On December 30, 1928, the last electric interurban railcar leaves Seattle for Tacoma. This marks the end of 26 years of regional interurban service between the two cities.
Down in the Valley
Interurban service between the two cities began in 1902, following Puget Sound Traction, Light & Power Company's acquisition of an incomplete railway launched by Henry Bucey in 1901. PSTL&P completed the line, which it called the Puget Sound Electric Railway, and inaugurated service on September 25, 1902.
The Seattle-Tacoma line extended from downtown Seattle along 1st Avenue to Georgetown. From there, it roughly paralleled the Duwamish River to Tukwila. A branch line veered east toward Renton, while the main track shot straight down the valley through Kent and Auburn. At the Pierce County line, the tracks turned west, heading fairly straight into downtown Tacoma.
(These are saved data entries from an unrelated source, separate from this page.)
First-principles data

Formula, Space group, System, Functional, Remark, Result, measured
FeCrB7C, #6, -, PBEsol, -, D(E) averaged from about 0.2 eV below to about 0.2 eV above EF 0.368 states/eV per atom, -
Mn2Fe2N, #65, -1.5% uniaxial strain along [001], PBEsol, doubtful, net magnetic moment μ 1.54 μB per atom, -
zirconium(IV) silicate, #216, -, PBE, doubtful, heat of formation -2.99 eV/atom, "ZrSiO4 (zircon, I41/amd): formation enthalpy = -2033.4 kJ/mol (298 K)"
TiTa3Co8, P-4m2, -, MACE-MPA-0 (machine-learned potential), -, G_Hill 74.98 GPa; isotropic Young's modulus in the Voigt–Reuss–Hill (VRH) scheme 202.4 GPa; elastic constant C11 329.8 GPa; elastic constant C12 159.9 GPa; elastic constant C13 182.2 GPa; elastic constant C33 311.4 GPa, -
Au2In, #194, -, PBE, doubtful: it includes the strain energy of another functional's geometry, heat of formation -0.07 eV/atom, -
MoTaNbC3, #107, -, PBE, doubtful: it includes the strain energy of another functional's geometry, heat of formation -0.37 eV/atom, -
TmZn, Pm-3m, -, LDA, -, net magnetic moment μ 0.59 μB per atom, -
In2AsBi, #115, -, r²SCAN, -, average volume per atom 26.5 Å³/atom, -
Pt2ZnAg, #123, -2% biaxial strain in the (001) plane, PBE, without LO-TO splitting, highest Γ-point phonon frequency 211 1/cm, -
Mg14SnSb, #38, -1.6% biaxial strain in the (001) plane, PET-OMat-S (machine-learned potential), -, average volume per atom 22.7 Å³/atom, -
WReSe4, #187, -, PBE, doubtful: it includes the strain energy of another functional's geometry, heat of formation -0.29 eV/atom, -
Bi2Pd, #139, -, PBE+D3(BJ), -, D(E) averaged from about 0.2 eV below to about 0.2 eV above EF 0.417 states/eV per atom; mean magnitude of the group velocity on the Fermi surface 8.800 10⁵ m/s, -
Q: What does LAK give for a neutral silicon-site vacancy (6-fold site) in NbReSi (P31m) (27-site supercell, all Δμ = 0 relative to the elemental phases) (remark: doubtful: it includes the strain energy of another functional's geometry)?
A: The defect formation enthalpy ΔHf is 1.31 eV.

Q: What does DFT-PBE give for Cd2Zn4S3Te2Se (Cm)?
A: The cell volume per atom is 25.6 Å^3/atom.

Task: estimate the DFT-PBEsol result for SnSi3 (Cmcm).
Answer: calculated energy gap 0.00 eV

Q: What does PET-OMAD-S (machine-learned potential) give for the (100) facet of HfNi2Si2 (I4/mmm) (film thickness 3.7 Å)?
A: The E_surf is 2.17 J m⁻².

Task: estimate the DFT-PBEsol result for Si3CGe2 (P3m1).
Answer: N(E) within ~0.4 eV of EF 0.150 states/eV per atom

Task: estimate the r²SCAN+D3(BJ) result for the (110) facet of Sc2Ta2GaAs (F222) (film thickness 4.5 Å) (remark: doubtful: the average over energy may be far from the value at the Fermi level itself, and can even change the other way).
Answer: N(E) within ~0.2 eV of EF 0.742 states/eV per atom

Q: What does DFT-PBEsol give for TiRuO4 (Cmmm)?
A: The magnetic moment per atom is 0.18 μB/atom.

Q: What does DFT (LDA) give for the (101) facet of PtAl (P4/mmm) (film thickness 12.8 Å)?
A: The work function is 4.98 eV.

Task: estimate the DFT-PBE result for neutral tellurium on the sulfur site (site 3 of 6) in TaW3S6Te2 (P3m1) (supercell of 36 atoms).
Answer: N(E) within ~0.4 eV of EF 0.236 states/eV per atom

Q: What does WC give for the (10-10) facet of Ba2TiNbS6 (P-3m1) (film thickness 17.5 Å)?
A: The N(E) within ~0.2 eV of EF is 0.109 states/eV per atom.

Task: estimate the SevenNet-0 (machine-learned potential) result for a cadmium atom occupying an indium lattice site in InGaTe2 (R-3m) (substituted fraction x = 1/7).
Answer: energy of substitution 0.01 eV

Task: estimate the r²SCAN+D3(BJ) result for a two-dimensional (2D) nanosheet of AgP2VSe6 (C2) (2 ML).
Answer: magnetic moment per atom 0.20 μB/atom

compound; case; method; EA [eV]
molybdenum diselenide; nanosheet, lattice fixed to that of MoS2; PBE; 3.79
Mo3Se2S4; nanosheet; PBE; 4.10
MgH2O2; sheet; LDA; 0.72
TiSnF8; nanosheet, biaxial strain ε∥ = -1%; PBE; 6.69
First-principles data

CaZn2F6 [Pnma] / HSE06 hybrid DFT / calculated least direct gap 6.95 eV
YPd4Al8 [I4/mmm] / r²SCAN+rVV10 / volume 15.9 Å³/atom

The Seattle-Tacoma interurban was a godsend to farmers in the Kent Valley. Prior to the rail line, goods had to be transported to the cities by horse teams and wagons over rough roads. The electric trains allowed for quick transport of milk and produce. One of the line's freight trains became known as the Spud Daily, due to its service to the valley's potato farmers.
End of the Line
Although the Seattle-Tacoma interurban served the two cities well, by the late 1920s the line was suffering from financial difficulties. New roads networked throughout the valley, and many farmers and commuters were buying trucks and cars. Highway 99 was under construction, and the Seattle-Tacoma link was completed on October 18, 1928. This spelled the demise of the interurban.
Motorman Roy Kelly left Seattle with the last interurban on the night of December 30. After reaching Tacoma, he returned the train to Kent on schedule. From there, he and his crew were sent out to pick up all remaining freight cars, and in the early hours of December 31, the power was shut off. Thus ended 26 years of interurban service.